How would you draw a state diagram for a DFA over the alphabet $\{0,1\}$ that recognizes the following language:
$$\{w=w_1w_2\ldots w_n\in\Sigma^*\mid(w_1-w_2+\ldots+(-1)^{k-1}w_k\bmod4=0\text{ for }k\geq0\text{ and }w_i\in\{0,1\}\}$$
I don't really know where to start. I am confused as to what that $\bmod 4$ is there for. Also, What would be the regular expression that would describe this language? Thanks for the help.
On
The words in this language are those where when you take the alternating sum of the bits, you get something that is divisible by $4$ (hence the $\equiv 0 \bmod 4$ part). So for example $111010101$ is in the language since $1-1+1-0+1-0+1-0+1 = 4$ is divisible by $4$.
Intuitively, as you proceed through the string, if you keep track of the alternating sign ($+$ or $-$) and the remainder modulo $4$, then if you end up with $0$ then your string is valid.
So let the states be the remainders modulo $4$ modified by a $+$ or $-$ symbol—that is: $$\begin{array}{cc} 0^+ & 0^- \\ 1^+ & 1^- \\ 2^+ & 2^- \\ 3^+ & 3^- \end{array}$$ The start state is $0^+$ and the accept states are $0^+$ and $0^-$.
Each bit flips the sign and adds or subtracts $0$ or $1$ modulo $4$—specifically, if you're in state $r^{\pm}$, then $w$ sends you to $(r \pm w \bmod 4)^{\mp}$, where the $\pm$ sign matches that of the original state $r^{\pm}$ and $\mp$ is the opposite sign.
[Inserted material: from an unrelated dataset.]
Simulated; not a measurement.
{"formula": "Na15Pb4", "space_group": "I-43d", "property": "optical response and colour of a metal", "method": {"name": "r²SCAN", "program": "dft", "known_error": "In our tests on 21 metals, its reflectance near 633 nm missed the measured one by 4 percentage points in the median, but by 19 to 28 in copper, TiN and AuAl₂, and in an earlier test by 38 in VN."}, "notes": ["The spectrum is that of independent particles, without local fields or spin–orbit coupling. The free electrons' damping isn't calculated, but taken as 0.1 eV. The transitions between bands are smeared by 0.1 eV, and their lifetimes, which would smooth peaks and dips, are left out.", "A reflectance is a flat surface's at normal incidence, and the colour is that of its mirror reflection in daylight. They and ε are means over polarisations. The film is free-standing and has that mean ε, and the sunlight is AM1.5G. The sphere is far smaller than the wavelength, and a value for a range is a mean over photon energy. The dip is the lowest clear local minimum from 390 to 750 nm, and its place is only rough.", "These are the figures of the magnetic order that is given, and can change much with that order. The plasma energy and colour can be far off if the moments are false.", "The lowest plasmon is taken as the first energy at which ε₁ rises through zero with an ε₂ under 2, or under 5 if that zero is sharp. The strongest peak of energy loss can lie far higher."], "caution": "The crystal's structure or ground state is in some doubt; see the notes after the results.", "structure": {"cell": {"a": 13.204}, "sites": [["Na", "12a", 0.375, 0, 0.25], ["Na", "48e", 0.0392, 0.3761, 0.1517], ["Pb", "16c", 0.2083, 0.2083, 0.2083]], "relaxed_in": "r²SCAN", "starting_structure": "a measured one from the Crystallography Open Database"}, "values": {"unscreened_plasma_energy_of_free_electrons_eV": 1.03, "lowest_plasmon_eV": 7.73, "interband_onset_eV": null, "reflectance_percent": {"450 nm": 47, "550 nm": 55, "633 nm": 55, "650 nm": 55}, "permittivity_at_633_nm": {"ε1": -3.7, "ε2": 17}, "dip_in_reflectance": {"wavelength_nm": 420, "reflectance_percent": 47}, "interband_ε2": {"0.5 eV": 9.6, "0.75 eV": 10, "1 eV": 21, "1.25 eV": 29, "1.5 eV": 25, "2 eV": 16, "3 eV": 8.4, "5 eV": 1.8}, "plasmonic_quality_−ε1/ε2_at_633_nm": 0.22, "colour_CIELAB": {"L*": 78, "a*": -1, "b*": 7, "C*": 7}, "sunlight_absorbed_by_an_opaque_piece_percent": 48, "daylight_through_a_10_nm_film_percent": 34, "absorption_of_a_small_sphere_in_water_um2_per_um3": {"400 to 700 nm": 25, "700 to 1350 nm": 5.0}, "mean_interband_ε2_from_800_to_2500_nm": 20}, "ground_state": {"method": "r²SCAN", "program": "dft", "energy_above_hull_meV_per_atom": 0, "magnetic_order": "ferromagnetic", "kind_of_order_is_decided_in_this_method": false}, "notes_on_the_results": {"notes": ["The mean ε₁ first rises through zero at 0.37 eV, but with an ε₂ of 16 that is too damped to count as a plasmon. The lowest zero that is sharp, or has little loss, is the plasmon at 7.73 eV.", "Up to 8 eV, the mean ε₂ of the transitions between bands has a local peak of 29 at 1.3 eV. It is already over 1 at 0.3 eV, the lowest energy that is looked at, so no onset is given. A clear window, in which it stays under 1 just above the plasmon, is looked for only where the plasmon lies under 5 eV.", "The absorption of a small sphere of it in water has no strong, clear peak between 0.5 and 5 eV, but rises to 226 μm² per μm³ by 5 eV. The sphere's plasmon needs ε₁ near −3.5 and a small ε₂.", "The remaining notes are on the crystal's structure and ground state.", "The magnetic order is undecided, since the lowest states are too close to rank with confidence. DFT often gives a metal weak moments that the real one lacks, so this one's may not be real.", "The moments vanish in a run with spin–orbit coupling, so the magnetic order that is given may exist only without it."]}, "run_times": {"this_property": ["r²SCAN single point with independent-particle optics (38 atoms, 5×5×5 k-mesh, 500 bands, k·p interpolation between the k-points, spin-polarised): 5.5 min on 16 vCPUs (Intel Xeon)."]}}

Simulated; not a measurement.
{"formula": "GeO2", "space_group": "P4_2/mnm", "property": "Seebeck coefficient against doping and temperature", "of": {"carriers": "holes"}, "method": {"name": "Boltzmann equation at a constant relaxation time, on HSE06's bands with spin–orbit coupling, as our own script fitted them to its levels and r²SCAN's", "program": "The DFT code and BoltzTraP2 26.3.1"}, "notes": ["BoltzTraP2 interpolated the bands from 118 k-points that symmetry leaves distinct, and misses further points near the edges by about 1 meV.", "Each mass is that of one parabolic band with as many holes and the same conductivity or Seebeck coefficient.", "The values without an axis are for grains of all orientations side by side.", "While one sign of carrier conducts, the coefficient depends on how the relaxation time changes with energy, and not on its length. The second set of values has scattering in proportion to the density of states, which in doped crystals missed measurements by more, nearly always falling short, and sometimes had the wrong sign.", "Doping only moves the Fermi level in the static crystal's bands, which is crude at 10²¹ per cm³. Phonon drag and polarons are left out, and whether the crystal can be so doped or so heated isn't calculated.", "The remaining notes are on the crystal's structure and ground state.", "The gap in r²SCAN is typically 20 to 30% too narrow, by our tests."], "caution": "Some of these results are doubtful; see the notes after them.", "structure": {"cell": {"a": 4.411, "c": 2.87}, "sites": [["Ge", "2a", 0, 0, 0], ["O", "4f", 0.306, 0.306, 0]], "relaxed_in": "r²SCAN", "starting_structure": "a calculated one from the Materials Project"}, "values": {"net_doping_per_cm3": [1e+18, 1e+19, 1e+20, 1e+21], "seebeck_coefficient_microvolt_per_K": {"300 K": [529, 333, 152, 45], "600 K": [624, 426, 235, 88], "900 K": [683, 486, 291, 127]}, "seebeck_coefficient_with_scattering_by_density_of_states_microvolt_per_K": {"300 K": [474, 280, 109, 18], "600 K": [566, 368, 180, 41], "900 K": [619, 421, 228, 66]}, "seebeck_coefficient_by_axis_microvolt_per_K": {"a": {"300 K": [529, 333, 152, 44], "600 K": [623, 425, 234, 84], "900 K": [680, 482, 288, 121]}, "c": {"300 K": [529, 332, 152, 48], "600 K": [626, 429, 238, 97], "900 K": [692, 495, 301, 143]}}, "conductivity_over_relaxation_time_1e18_per_ohm_m_s": {"300 K": [0.021, 0.21, 2.0, 17], "600 K": [0.019, 0.19, 1.9, 16], "900 K": [0.018, 0.18, 1.7, 15]}, "conductivity_over_relaxation_time_by_axis_1e18_per_ohm_m_s": {"a": {"300 K": [0.023, 0.23, 2.3, 19], "600 K": [0.022, 0.22, 2.1, 18], "900 K": [0.02, 0.2, 1.9, 17]}, "c": {"300 K": [0.016, 0.16, 1.5, 13], "600 K": [0.014, 0.14, 1.4, 13], "900 K": [0.014, 0.14, 1.4, 13]}}, "fermi_level_below_the_valence_band_top_eV": {"300 K": [-0.09, -0.03, 0.05, 0.24], "600 K": [-0.25, -0.13, 0.01, 0.23], "900 K": [-0.42, -0.24, -0.05, 0.2]}, "conductivity_mass_in_electron_masses": {"300 K": [1.4, 1.4, 1.4, 1.7], "600 K": [1.5, 1.5, 1.5, 1.7], "900 K": [1.6, 1.6, 1.6, 1.8]}, "seebeck_mass_in_electron_masses": {"300 K": [1.3, 1.3, 1.3, 1.5], "600 K": [1.4, 1.4, 1.4, 1.5], "900 K": [1.5, 1.5, 1.5, 1.6]}, "highest_power_factor_over_relaxation_time_1e10_W_per_m_K2_s": {"300 K": 4.7, "600 K": 13, "900 K": 25}, "doping_at_that_power_factor_per_cm3": {"300 K": 1e+20, "600 K": 4e+20, "900 K": 1e+21}, "seebeck_coefficient_at_that_power_factor_microvolt_per_K": {"300 K": 132, "600 K": 129, "900 K": 127}, "gap_of_these_bands_eV": 3.74}, "ground_state": {"method": "r²SCAN", "program": "dft", "energy_above_hull_meV_per_atom": 0, "magnetic_order": "none"}, "notes_on_the_results": {"notes": ["The bands are r²SCAN's, corrected by a fit to HSE06's own levels at 69 k-points. Near the edges the fit misses a point that is left out of it by about 1 meV, on average.", "The bands have a gap of 3.74 eV, against a gap of 2.52 eV in r²SCAN with spin–orbit coupling.", "Within 0.3 eV of their top, the valence bands have maxima at Γ (one valley).", "The highest power factor is sought among the dopings of 10¹⁷ to 10²¹ per cm³ that give the coefficient the carriers' own sign, and leave the Fermi level within 0.5 eV of the gap. At 900 K it is still rising at one of those limits.", "The remaining notes are on the crystal's structure and ground state.", "The crystal's relaxation began in space group Pnnm with 6 atoms in the primitive cell, and ended within 0.03 Å of the higher symmetry of space group P4_2/mnm."], "on_the_method": {"known_error": "In our only tests with gaps over 1 eV in r²SCAN, on three oxides and TiCoSb, whose gaps reach 2.2 eV, it fell short of all 14 measured coefficients, typically by a third."}}, "run_times": {"this_property": ["r²SCAN+SOC single point with band energies, 4 runs (6 atoms, 160 k-points): from 7 s (bands at 19 k-points) to 17 s (bands at 80 k-points) on 4 vCPUs, summing to 49 s.", "Gaussian-process model of a hybrid's correction to the bands, 3 runs: 1 s each on 4 vCPUs (AMD EPYC), summing to 3 s.", "HSE06+SOC single point with band energies, 2 runs (6 atoms, 108 k-points, light settings): 24 s (bands at 20 k-points) and 30 s (bands at 28 k-points) on 16 vCPUs (AMD EPYC).", "BoltzTraP2, band interpolation and Boltzmann transport (6 atoms, 4 bands, 118 irreducible k-points): 6 s on 4 vCPUs (AMD EPYC).", "BoltzTraP2, band interpolation and search for valleys (6 atoms, 4 bands, 118 irreducible k-points): 3 s on 4 vCPUs (AMD EPYC).", "Together these used 18 vCPU-minutes."]}}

For example $q(3^-, 1) = 2^+$ and $q(1^+, 0) = 1^-$.
See if you can make this formal, and figure out the details of the regular expression.
I'll give you the DFA, you can figure out why it works
$$Q=\{1,-1\}\times\{0,1,2,3\}$$$$\Sigma=\{0,1\}$$$$\delta((a,b),s)=(-a,b+as\bmod4)$$$$q_0=(1,0)$$$$F=\{1,-1\}\times\{0\}$$